Plugin development guide #2: Hooks Plugin development guide #2: Hooks

Using and understanding hooks

The Cotonti plugins system is based upon the simple principle of including blocks of code inside the core files. If you look into these core files, which are located in system/core/.../, you will find blocks of code like this:

$extp = sed_getextplugins('index.main');
if (is_array($extp))
	{ foreach($extp as $k => $pl) { include_once($cfg['plugins_dir'].'/'.$pl['pl_code'].'/'.$pl['pl_file'].'.php'); } }

The ‘index.main’ code is the unique hook code. The hook looks up a list of plugins using this hook code, and executes the corresponding plugin files with a simple include_once. Knowing this, you will be able to better understand the way your plugin works and interacts with the Cotonti core. You should treat the plugin code as if it were part of the core code, replacing the hook code. This means that you can use and modify core variables and use global Cotonti functions. This also means you can use the $usr[] variable for accessing data concerning the visitor, which is mostly useful for granting or denying access. The downside is that you need to be aware of naming conflicts. For example, most single character variable names are in use by the Cotonti core.
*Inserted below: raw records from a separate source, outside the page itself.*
Computed values

r2SCAN+SOC gives tetragonal CuHg2AlTe4 [I-42m, No. 121] a volume of 31.0 Å³ per atom.
DFT-r2SCAN predicts that monoclinic VW [P21/m, No. 11] has a volume of 14.6 Å³ per atom.
DFT-PBEsol gives tetragonal aluminum orthoniobate (AlNbO4) [I-4m2, No. 119] (+2% biaxial strain in the (001) plane) a volume of 11.6 Å³ per atom.
MS1 predicts that orthorhombic ordered Na0.25K0.75Br [Cmmm, No. 65] has a volume of 34.6 Å³ per atom.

First-principles data

## tetragonal Mo5Si3 in I4/mcm
a learned potential, Reuss's bound at 300 K, on a structure that the potential relaxed and DFT didn't results
Reuss bulk modulus at 300 K by a learned potential: 241.1 GPa
measured: bulk modulus = 242 GPa (single crystal, average of single-crystal elastic constants)

## AuPd in #166
a learned potential, Reuss's bound at 300 K, on a structure that the potential relaxed and DFT didn't results
Reuss bulk modulus at 300 K by a learned potential: 179.0 GPa

## delafossite silver gallate in #166
a learned potential, Reuss's bound at 300 K, on a structure that the potential relaxed and DFT didn't results
Reuss bulk modulus at 300 K by a learned potential: 153.7 GPa
measured: bulk modulus = 172 GPa (delafossite, powder, high-pressure X-ray diffraction)

## ZrHf3N4 in #221
a learned potential, Reuss's bound at 300 K, on a structure that the potential relaxed and DFT didn't results
Reuss bulk modulus at 300 K by a learned potential: 275.1 GPa

## NiScSi in #62
a learned potential, Reuss's bound at 300 K, on a structure that the potential relaxed and DFT didn't results
Reuss bulk modulus at 300 K by a learned potential: 134.3 GPa

## chalcopyrite zinc silicon diphosphide in #122
a learned potential, Reuss's bound at 300 K, on a structure that the potential relaxed and DFT didn't results
Reuss bulk modulus at 300 K by a learned potential: 93.2 GPa
measured: bulk modulus = 97.5 GPa (powder)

Calculated properties

- ScAlO3 perovskite [Pnma], (100) surface, 10.4 Å film: r²SCAN+D3(BJ) electron affinity 2.94 eV
- SrIr₂O₆ [P3̄1m], Pt on the Ir site (Pt_Ir), 1 of 6 replaced: MS0 density of states N(E) averaged over approximately EF ± 0.4 eV 0.532 states/eV per atom, spin polarisation of the electronic states near the Fermi level -9.69 %, total magnetization of the cell 3.304 μ_B, maximum spin magnetic moment on a single atom 0.715 μ_B
- CaPbO3 [Pnma], (001) surface, 11.3 Å film: r²SCAN γ_surf 1.07 J m⁻²
- barium orthotitanate [P2₁/c]: PBEsol formation enthalpy -3.09 eV atom⁻¹; vs experiment: formation enthalpy -2243 kJ/mol, or -3.321 eV per atom
- CoIr₃Sb₄P₄ [P1]: r²SCAN (remark: doubtful) electron effective mass 0.43 m₀
- InGa₂Al₂N₅ [I4mm], (110) surface plane, slab thickness = 4.3 Å: HSE06 computed bandgap energy 1.68 eV
- In₃AlPAs₃ [Pm], Sn on the Al site (Sn_Al), 1 of 4 replaced: r²SCAN (remark: doubtful) ΔE_sub 1.61 eV
- Ga₃AlP₂Sb₂ [R3m], (112̄0) surface plane, slab thickness = 6.1 Å: HSE06 electron affinity 4.69 eV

First-principles data

NiV2O6 (space group C2/m), (001) surface by HSE06, with the vacuum from r2SCAN+rVV10 → depth of the HSE06 conduction band edge below the vacuum level at the most stable surface 4.18 eV
VO(AsO4) (space group P4/n), (001) surface by HSE06, with the vacuum from r2SCAN+rVV10 → depth of the HSE06 conduction band edge below the vacuum level at the most stable surface 6.24 eV
AgMoO2(AsO4) (space group Pna21), (010) surface by HSE06, with the vacuum from r2SCAN+rVV10 → depth of the HSE06 conduction band edge below the vacuum level at the most stable surface 5.33 eV
GaTi2VO8 (space group Pc), (010)-oriented surface by HSE06, with the vacuum from r2SCAN+rVV10 → depth of the HSE06 conduction band edge below the vacuum level at the most stable surface 6.29 eV
TlBi5B10O24 (space group P21), (100)-oriented surface by HSE06, with the vacuum from r2SCAN+rVV10 → depth of the HSE06 conduction band edge below the vacuum level at the most stable surface 5.45 eV
HgAs2O6 (space group P-31m), (10-12) surface by HSE06, with the vacuum from r2SCAN+rVV10 → depth of the HSE06 conduction band edge below the vacuum level at the most stable surface 5.83 eV
Ta2VO3(AsO4)3 (space group P2/c), (010)-oriented surface by HSE06, with the vacuum from r2SCAN+rVV10 → depth of the HSE06 conduction band edge below the vacuum level at the most stable surface 6.92 eV
GaAlAs2O8 (space group P-31m), (10-11) surface by HSE06, with the vacuum from r2SCAN+rVV10 → depth of the HSE06 conduction band edge below the vacuum level at the most stable surface 5.61 eV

Computed values

Cd4Hg2S3Se2Te (space group C2), pressure: 4 GPa
functional: PBEsol
remark: without LO-TO splitting
ω_max(Γ): 302 1/cm

Y2Pt3RhAl2 (space group P3m1)
functional: PET-OMat-S (machine-learned potential)
remark: without LO-TO splitting
ω_max(Γ): 297 1/cm

AsScSe (space group I4/mmm)
functional: HSE06
remark: without LO-TO splitting
ω_max(Γ): 231 1/cm

C2CuN3 (space group Cmcm)
functional: SevenNet-l3i5+D3(BJ) (machine-learned potential)
remark: doubtful: it relaxed to a cell whose proportions differ from the given one's by over 8%; without LO-TO splitting
ω_max(Γ): 2415 1/cm
measured: highest zone-centre phonon = 2294 cm⁻¹ (powder, Raman and infrared spectroscopy)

First-principles data

PET-OMat-S (machine-learned potential) predicts that a sheet of Bi2Sb2TeSe5 has an alloy formation energy referenced to the corresponding BiSbTe$_{3}$ and BiSbSe$_{3}$ sheets of 19.18 meV per atom.
WC predicts that an isolated sheet of BiSbTeSe$_{2}$ (remark: doubtful: it includes the strain energy of another functional's geometry) has an alloy formation energy referenced to the corresponding BiSbTe$_{3}$ and BiSbSe$_{3}$ sheets of 20.88 meV per atom.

Formula  Symmetry  System  Method  Remark  Formation energy per atom [eV/atom]  lab value
RuZrSr2O6  P4/mmm  -  DFT (PBEsol)  not the ground state  -2.58  -
SnTiS2Se2  -  sheet  DFT (PBEsol)  -  -0.74  -
TaTi2YO8  I-4m2  -  MACE-MPA-0 (machine-learned potential)  -  -3.15  -
GaSc4YN6  P4mm  -  DFT (PBE)  doubtful: it includes the strain energy of another functional's geometry  -1.50  -
GeBi4Te7  P-3m1  -  DFT (LDA)  doubtful: it includes the strain energy of another functional's geometry  -0.17  formation enthalpy -191 kJ/mol
HfPdTe2S2  P2/m  -  AM05  doubtful: it includes the strain energy of another functional's geometry  -0.57  -
IrTiO4  Cmmm  -  DFT (PBEsol)  -  -1.94  -
TaPbO3  Pm-3m  -  DFT (LDA)  -  -2.44  -
HfPtS2Se2  Pm  -  PET-OMAD-S+D3(BJ) (machine-learned potential)  -  -0.91  -
Al10W3NbTi2  P4mm  -  PET-OMAD-S (machine-learned potential)  -  -0.21  -
ordered Hf0.25Zr0.75Se2  Cmmm  -  DFT (PBEsol)  -  -1.03  -
AlCo4Si  P-6m2  -  DFT (LDA)  doubtful: it includes the strain energy of another functional's geometry  -0.34  -
PtSnHfSe6  P3m1  -  PBE+D3(BJ)  -  -0.68  -
Sn2Pb4C3Ge3  P3m1  -  DFT (PBE)  -  0.79  -
CdSiPSb  R3m  -  DFT (PBEsol)  -  0.24  -
AlB3As4  Imm2  -  PBE+D3(BJ)  -  0.56  -
GaAl2Sb2As  P3m1  -  SevenNet-l3i5 (machine-learned potential)  -  -0.22  -
CdI2-type MgBr2  P-3m1  -  r²SCAN+D3(BJ)  -  -1.91  formation enthalpy -123.9 kcal/mol (298 K)
A15 V3Si  -  -  DFT (PBEsol)  doubtful: it includes the strain energy of another functional's geometry  -0.50  formation enthalpy -150.7 kJ/mol (cubic)
TiInAs2  P3m1  -  PET-OMat-S (machine-learned potential)  -  -0.21  -
PbSe  Cmcm  -  MACE-MPA-0 (machine-learned potential)  doubtful: it includes the strain energy of another functional's geometry  -0.51  PbSe (Fm-3m): formation enthalpy -0.5332 eV/atom (298 K)
MgCaH4  P4/mmm  -  DFT (PBE)  -  -0.37  -
CrWS4  P-6m2  -  rev-vdW-DF2  -  -0.89  -
VBaO3  P1  -  PBE+U  -  -2.88  -
rock-salt SnSe  -  -  MACE-MPA-0 (machine-learned potential)  doubtful: it includes the strain energy of another functional's geometry  -0.44  SnSe (Pnma): formation enthalpy -0.46 eV/atom (298.15 K)
MoTaSe2S2  -  two-dimensional structure  DFT (LDA)  doubtful: it includes the strain energy of another functional's geometry  -0.91  -
TiLiO2  R3m  -  DFT (LDA)  doubtful: it includes the strain energy of another functional's geometry  -2.95  -
AlB3N2Sb2  Pmm2  -  rev-vdW-DF2  -  0.32  -
ordered InSe0.75S0.25  P3m1  -  TPSS  doubtful: it includes the strain energy of another functional's geometry  -0.50  -
Ni3PtSi4  Amm2  -  DFT (PBE)  doubtful: it includes the strain energy of another functional's geometry  -0.46  -
ReWS2Se2  Pm  -  TPSS  doubtful: it includes the strain energy of another functional's geometry  -0.44  -
TiZr2TaSi8  Amm2  -  PET-OMAD-S (machine-learned potential)  -  -0.65  -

Simulation summary

[r²SCAN] melt-quenched amorphous InGaZnO4 (quench rate 270 K/ps), Ga atom (bonded to 5 O; 3.61 Å from the defect) at interstitial H (charge +1; as a hydroxyl; nearest metals Ga at 2.5 Å, In at 2.7 Å, Zn at 3.0 Å, In at 3.2 Å and Ga at 3.6 Å) (remark: not checked against measurements; a learned potential made the glass; without the cell's charged background, about 0.2 eV higher per unit of positive charge; with the core hole its sign may differ): ΔE_B(Ga 1s, initial state) with respect to the pristine-film Ga average = -0.13 eV, change in the atom's initial-state Ga 1s binding energy on introducing the defect = -0.13 eV
[r²SCAN] amorphous Ga2O3, Ga atom (bonded to 4 O; 3.70 Å from the defect) at an O vacancy (charge 0; the missing O was bonded to 3 Ga; nearest metals Ga at 1.7 Å, Ga at 1.9 Å, Ga at 3.1 Å, Ga at 3.2 Å and Ga at 3.7 Å) (remark: not checked against measurements; a learned potential made the glass; includes a lasting rearrangement of the glass; with the core hole its sign may differ): ΔE_B(Ga 1s, initial state) with respect to the pristine-film Ga average = -0.01 eV, change in the atom's initial-state Ga 1s binding energy on introducing the defect = 0.09 eV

First-principles data

formula	symmetry	functional	magnetic moment [Bohr magnetons per atom]
Mg3AsN	Cmcm	r2SCAN+rVV10	0.0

At the r²SCAN level, SbN (R3m) shows a volume of 19.6 Å³ per atom.
According to r²SCAN, NaCaAg4 (F-43m) has a density of 6.44 g/cm³, an energy above competing phases of 2 meV/atom, a cohesive energy of 2.62 eV/atom and a states at Fermi level of 0.40 per eV per atom.
According to HSE, SrCdO2 (I41/amd) has a calculated least direct gap of 3.42 eV.
At the r2SCAN+rVV10 level, Sn4O3S (R3) shows a calculated band gap of 1.73 eV.
At the r2SCAN, from the optical spectrum level, NiAl3 (Pnma) shows a plasma energy of the free electrons of 4.94 eV.
At the r²SCAN level, ScHf2N3 (P63/mmc) shows a net moment of 0.00 μB per atom.
At the r²SCAN level, ScMnFe4 (F-43m) shows a net moment of 2.16 μB per atom.
According to r2SCAN+U, MnCrVO6 (P-421m) has a shear modulus of 113 GPa and a Young's modulus of 293 GPa.
At the phonons at Γ and the response to a field (r2SCAN+rVV10) level, CsPbSb (P63mc) (temperature: 600, bands: hse06, carriers: holes, doping: 19) shows a static permittivity, as AMSET was given it of 13.1 and a polar phonon's effective energy of 12 meV.
At the r2SCAN+rVV10 level, Cu2ZnGaSi2P3S3 (P2) shows a volume of 18.2 Å³ per atom.
According to r²SCAN, the (111) surface of WOs (Pmma) has a work function of 4.94 eV.
According to GGA-PBEsol, MgCoGe (P4/nmm) has a shear modulus of 50 GPa and a Young's modulus of 129 GPa.
At the HSE level, Li2BeSiO4 (P21/c) shows a calculated least direct gap of 7.74 eV.
According to r2SCAN+rVV10, the (010) surface plane of HfSnS3 (Cmc21) has a surface energy of 0.32 J/m².
At the AMSET without the carriers' screening of phonons (r2SCAN's bands fitted to HSE06's, with spin-orbit coupling) level, CdAs (Pbca) (temperature: 300, bands: hse06, carriers: holes, doping: 19) shows a Seebeck coefficient with 10¹⁹ holes per cm³ at 300 K by AMSET of 257 μV/K, a peak power factor with holes at 300 K by AMSET of 15.0 μW/(cm K²), a peak power factor with holes at 300 K by AMSET along the best axis of 19.8 μW/(cm K²), a ratio of the best axis's peak power factor with holes at 300 K by AMSET to the worst axis's at that doping of 1.8 and a peak figure of merit with holes at 300 K for an assumed lattice of 0.32.
At the r2SCAN+rVV10 level, NaSnBr3 (R3c) shows an energy of formation of -1.19 eV per atom.
According to r²SCAN, cubic Y2O3 has a density of 5.02 g/cm³ and a cohesive energy of 7.22 eV/atom. Experimentally, Y2O3 (Ia-3) has a density of 5.01 g/cm³ (298 K) and a cohesive energy of 7.21 eV per atom (with the zero-point motion left in, extrapolated to 0 K, from enthalpies of formation and atomisation).
At the r2SCAN+rVV10 level, the (0001) surface plane of BiSbAsTe3SI (R3m) shows a surface energy of 0.14 J/m².
At the r2SCAN+U level, CuPdO2 (I4122) (temperature: 300) (remark: without scattering by spins) shows a lattice thermal conductivity in its best direction at 300 K by the Boltzmann equation in r2SCAN+U of 61.91 W/(m K), a mean lattice thermal conductivity with one isotope of each element at 300 K by the Boltzmann equation in r2SCAN+U of 64.62 W/(m K), a lattice thermal conductivity along a at 300 K by the Boltzmann equation in r2SCAN+U of 61.91 W/(m K), a lattice thermal conductivity along b at 300 K by the Boltzmann equation in r2SCAN+U of 61.91 W/(m K) and a lattice thermal conductivity along c at 300 K by the Boltzmann equation in r2SCAN+U of 58.29 W/(m K).
According to HSE, Ag3Cu3Ta2Te8 (R3m) has a calculated least direct gap of 1.95 eV.
According to r2SCAN+rVV10, As2Te2Se (P21/c) has an energy of formation of -0.04 eV per atom.
At the r2SCAN+rVV10 level, the (102) surface plane of (NO)(BF4) (Pnma) shows a surface energy of 0.27 J/m².
According to r²SCAN, SrPtAs2 (P21/c) has a bulk modulus of 67 GPa.
According to r2SCAN+U, K3Li2Cu3Ti4O12 (C2/m) has a density of 4.13 g/cm³ and an energy above competing phases of 68 meV/atom.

Simulation summary

| compound | method | −ΔE_ads(NH3) [kJ/mol] | −ΔE_ads(H2O) [kJ/mol] | ρ_calc [g/cm^3] | PLD [Å] |
|---|---|---|---|---|---|
| Ge-substituted ATO-type GaPO4 in the H form | PBE-D3 | 125 | 74.2 | 2.92 | 4.0 |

- CsNiC2N2Cl (I4/mmm): PBEsol+DMFT largest paramagnetic-state d-shell local moment at long times 1.791 μB, largest instantaneous d-shell moment m_inst 1.863 μB
- In₄GaAs₃Sb₂ (R3m, No. 160): MACE-MPA-0 (machine-learned potential) K_0 46 GPa
- Ag₅Te₂Se (C2/c, No. 15), (010) facet, 13.4 Å slab: HSE06 hybrid DFT (remark: doubtful: it includes the strain energy of another functional's geometry) surface formation energy 0.20 J/m^2
- Ag₃Al₅ (P2/m, No. 10), neutral Ag vacancy (next to 6 Ag and 6 Al), supercell size: 32 atoms: HSE06 hybrid DFT N(E) within ~0.4 eV of E_F 0.263 states/eV per atom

First-principles data

We ran DFT (r2SCAN) on YZn2Sn2 (space group P4/nmm) (remark: without LO-TO splitting) and found that its highest Γ-point phonon frequency is 228 cm^-1.
When Ni2FeAl (space group Fm-3m) is calculated with RPA@PBEsol (remark: doubtful: it includes the strain energy of another functional's geometry), the E_f is -0.31 eV per atom.
When Li2CdGeTe4 (space group No. 121) is calculated with PET-OMat-S (machine-learned potential), the V/N is 31.9 Å³/atom.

This means it is not safe to use these variable names inside your plugin, because you might overwrite a system variable, introducing new bugs and errors.

The order by which plugin files are included by a hook is defined by the plugin. In most cases it is okay to use the default value (10), but in some special cases you will want to have control over the order by which the plugin code is included. This will allow you to make two plugins successfully work together. The plugin file with the lowest Order value will be included first.